By my reckoning it’s been about a year since I have been a member of the Green Party. It is fair to say that it is one of the less demanding organisations seeking to win state power.
By way of comparison, I frequently see clusters of Jehovah’s Witnesses being ignored by passers by from 8.30 in the morning virtually every day of the week. In Albania, Spain, Italy and London you can spot them a mile off. Groups of young Revolutionary Communists are to be found at bijou farmers’ markets and in depressing urban shopping streets. The SWP go out flyposting come rain or shine.

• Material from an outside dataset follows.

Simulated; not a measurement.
{"formula": "Cu3VS4", "space_group": "P-43m", "property": "effective masses", "method": {"name": "r²SCAN without spin–orbit coupling or phonons, as the bare bands' conductivity masses, averaged over each edge's carriers at 300 K", "program": "The DFT code and BoltzTraP2 26.3.1"}, "notes": ["The distance to the next band is the least at one k-point, among the states within 0.1 eV of the edge.", "The remaining notes are on the crystal's structure and ground state.", "r²SCAN puts Cu's and Ag's filled d levels too high, so such a compound's gap is typically 0.6 to 1.1 eV too narrow, and can close."], "caution": "Some of these results are doubtful; see the notes after them.", "structure": {"cell": {"a": 5.377}, "sites": [["Cu", "3c", 0, 0.5, 0.5], ["V", "1b", 0.5, 0.5, 0.5], ["S", "4e", 0.2634, 0.2634, 0.2634]], "relaxed_in": "r²SCAN", "starting_structure": "a measured one from the Crystallography Open Database"}, "values": {"electron_mass_mₑ": 2.2, "electron_density_of_states_mass_mₑ": 4.4, "effective_density_of_conduction_states_at_300_K_per_cm3": 2.3e+20, "conduction_bottom_at": "X", "distance_to_the_next_conduction_band_eV": 0.08, "hole_mass_mₑ": 0.87, "hole_density_of_states_mass_mₑ": 2.2, "effective_density_of_valence_states_at_300_K_per_cm3": 7.9e+19, "valence_top_at": "R", "distance_to_the_next_valence_band_eV": 0.0}, "ground_state": {"method": "r²SCAN", "program": "dft", "energy_above_hull_meV_per_atom": 0, "magnetic_order": "none"}, "notes_on_the_results": {"notes": ["Three bands meet at the valence top.", "The gap of these bands, 1.19 eV, is well under HSE06's with spin–orbit coupling, 2.01, so their edges may be other states than the real ones, or have other shapes."], "on_the_method": {"known_error": "These bands' gap is far from HSE06's, which our tests don't cover, and a light band's mass can then be off by a factor of two or more."}}, "run_times": {"this_property": ["r²SCAN single point with band energies, 4 runs (8 atoms, 54 k-points): from 6 s (bands at 28 k-points) to 18 s (bands at 105 k-points) on 4 vCPUs (AMD EPYC), summing to 48 s.", "r²SCAN single point with band energies, 2 runs (8 atoms, 54 k-points, bands at 320 k-points): 11 to 23 s each on 16 vCPUs.", "BoltzTraP2, band interpolation and Boltzmann transport (8 atoms, 6 bands, 270 irreducible k-points): 16 s on 4 vCPUs (AMD EPYC).", "Together these used 13 vCPU-minutes."]}}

My main activity in the Greens is looking at the local WhatsApp group and deciding how long to mute it for, though there was quite a nice offer of an unwanted bed and mattress a little while ago. There are also regular invitations to go door knocking on week nights feigning an interest in dog mess and lampposts.
In a year there have been two in person meetings and one of them started half an hour late because the man with the key hadn’t turned up. I dread to think what might go wrong when the moment comes to storm Buckingham Palace.
Most organisations, and I don’t just mean steely-eyed Bolsheviks seeking to overthrow the bourgeois state, but community gardens, pigeon fanciers and archaeologists understand that you need to meet up from time to time to sort things out. For political groups they should be wanting to survey the world situation, look at things that can be done locally and develop an internal life. My experience of even the Labour Party was that it was quite good at this, even if I never worked out who was really pulling the strings.
The bizarre thing is that at the last general election the local Green candidate got 15% of the vote without so much as posting a single tweet. Back when dinosaurs walked the earth, loads of us worked our socks off for a very good and locally prominent candidate who didn’t even get 5% of the vote for the Socialist Alliance.
By contrast, Reform is putting a lot of effort into building branch structures and local organisations. On paper there is not a huge amount of difference between the Green and Corbyn programmes, but at least Corbynistas understood the importance of meeting up with each other, having a beer or five, engaging with political opponents and the rest of society. The Green methodology is rather more homeopathic than I am used to.